● **EXERCISE**
Keep only the lines of the material below that contain the word "potential". Copy those lines.

━━ DATA PROVIDED ━━

Relaxed structures: V2O5

In V2O5, every O atom was replaced by S or Se. Each began in the structure of V2O5, and the atoms and the lattice relaxed within its symmetry.

V2S5 (P21/m), relaxed in rVV10:
{"group": "P2_1/m", "cell": {"a": 7.642, "b": 4.506, "c": 8.474, "beta": 92.17}, "sites": [["S", "2e", 0.0511, 0.75, 0.1646], ["S", "2e", 0.1314, 0.25, 0.4766], ["S", "2e", 0.2548, 0.75, 0.697], ["S", "2e", 0.3432, 0.25, 0.0046], ["S", "2e", 0.4451, 0.75, 0.3334], ["V", "2e", 0.1904, 0.75, 0.4054], ["V", "2e", 0.2347, 0.25, 0.7794]]}

V2S5 (P21/m), relaxed in HSE06+D3(BJ):
{"group": "P2_1/m", "cell": {"a": 7.412, "b": 4.409, "c": 8.184, "beta": 92.57}, "sites": [["S", "2e", 0.053, 0.75, 0.1604], ["S", "2e", 0.1318, 0.25, 0.4805], ["S", "2e", 0.2559, 0.75, 0.699], ["S", "2e", 0.3444, 0.25, 0.0085], ["S", "2e", 0.4458, 0.75, 0.3349], ["V", "2e", 0.1904, 0.75, 0.4068], ["V", "2e", 0.2343, 0.25, 0.7812]]}

V2Se5 (P21/m), spin-polarized, unstable to distortion according to a learned potential, relaxed in rVV10:
{"group": "P2_1/m", "cell": {"a": 7.912, "b": 4.905, "c": 8.618, "beta": 94.29}, "sites": [["Se", "2e", 0.0461, 0.75, 0.1466], ["Se", "2e", 0.1332, 0.25, 0.4735], ["Se", "2e", 0.2448, 0.75, 0.7171], ["Se", "2e", 0.4287, 0.25, 0.0008], ["Se", "2e", 0.4481, 0.75, 0.3591], ["V", "2e", 0.1776, 0.75, 0.4059], ["V", "2e", 0.233, 0.25, 0.7598]]}

V2Se5 (P21/m), spin-polarized, unstable to distortion according to a learned potential, relaxed in HSE06+D3(BJ):
{"group": "P2_1/m", "cell": {"a": 7.542, "b": 4.83, "c": 8.297, "beta": 92.82}, "sites": [["Se", "2e", 0.0456, 0.75, 0.1315], ["Se", "2e", 0.1392, 0.25, 0.4692], ["Se", "2e", 0.2428, 0.75, 0.7106], ["Se", "2e", 0.4336, 0.25, 0.0129], ["Se", "2e", 0.4541, 0.75, 0.3484], ["V", "2e", 0.175, 0.75, 0.4117], ["V", "2e", 0.2283, 0.25, 0.7582]]}
Relaxed structures: ScNi4Ga

One point defect at a time was put into ScNi4Ga: Ni vacancy; Ga vacancy. The perfect cell has 24 atoms. Its lattice was held, and the atoms relaxed.

ScNi4Ga (F-43m), relaxed in PBEsol:
{"group": "F-43m", "cell": {"a": 6.679}, "sites": [["Ga", "4c", 0.25, 0.25, 0.25], ["Ni", "16e", 0.1243, 0.1243, 0.6243], ["Sc", "4a", 0, 0, 0]]}

A neutral Ni vacancy in ScNi4Ga (F-43m), 24-atom cell, relaxed in r2SCAN:
{"group": "R3m", "cell": {"a": 9.479, "c": 11.609}, "sites": [["Ga", "3a", 0, 0, 0.7528], ["Ga", "9b", 0.1668, 0.3336, 0.0854], ["Ni", "9b", 0.0075, 0.5038, 0.3762], ["Ni", "9b", 0.0819, 0.1637, 0.5321], ["Ni", "9b", 0.1664, 0.0832, 0.2093], ["Ni", "18c", 0.0011, 0.2515, 0.8771], ["Sc", "3a", 0, 0, 0.0013], ["Sc", "9b", 0.1668, 0.3335, 0.3329]]}

A neutral Ni vacancy in ScNi4Ga (F-43m), 24-atom cell, relaxed in PBEsol:
{"group": "R3m", "cell": {"a": 9.445, "c": 11.568}, "sites": [["Ga", "3a", 0, 0, 0.753], ["Ga", "9b", 0.1671, 0.3341, 0.0849], ["Ni", "9b", 0.0079, 0.504, 0.3763], ["Ni", "9b", 0.082, 0.164, 0.5312], ["Ni", "9b", 0.1663, 0.0832, 0.2101], ["Ni", "18c", 0.0009, 0.2512, 0.8774], ["Sc", "3a", 0, 0, 0.0018], ["Sc", "9b", 0.1671, 0.3341, 0.3326]]}

A neutral Ga vacancy in ScNi4Ga (F-43m), 24-atom cell, relaxed in r2SCAN:
{"group": "P-43m", "cell": {"a": 6.703}, "sites": [["Ga", "3d", 0, 0, 0.5], ["Ni", "4e", 0.1247, 0.1247, 0.8753], ["Ni", "12i", 0.1192, 0.3704, 0.6296], ["Sc", "4e", 0.2649, 0.2649, 0.2649]]}

A neutral Ga vacancy in ScNi4Ga (F-43m), 24-atom cell, relaxed in PBEsol:
{"group": "P-43m", "cell": {"a": 6.679}, "sites": [["Ga", "3d", 0, 0, 0.5], ["Ni", "4e", 0.1247, 0.1247, 0.8753], ["Ni", "12i", 0.1196, 0.3709, 0.6291], ["Sc", "4e", 0.2646, 0.2646, 0.2646]]}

━━━

● **RESPONSE BELOW**
V2Se5 (P21/m), spin-polarized, unstable to distortion according to a learned potential, relaxed in rVV10:
V2Se5 (P21/m), spin-polarized, unstable to distortion according to a learned potential, relaxed in HSE06+D3(BJ):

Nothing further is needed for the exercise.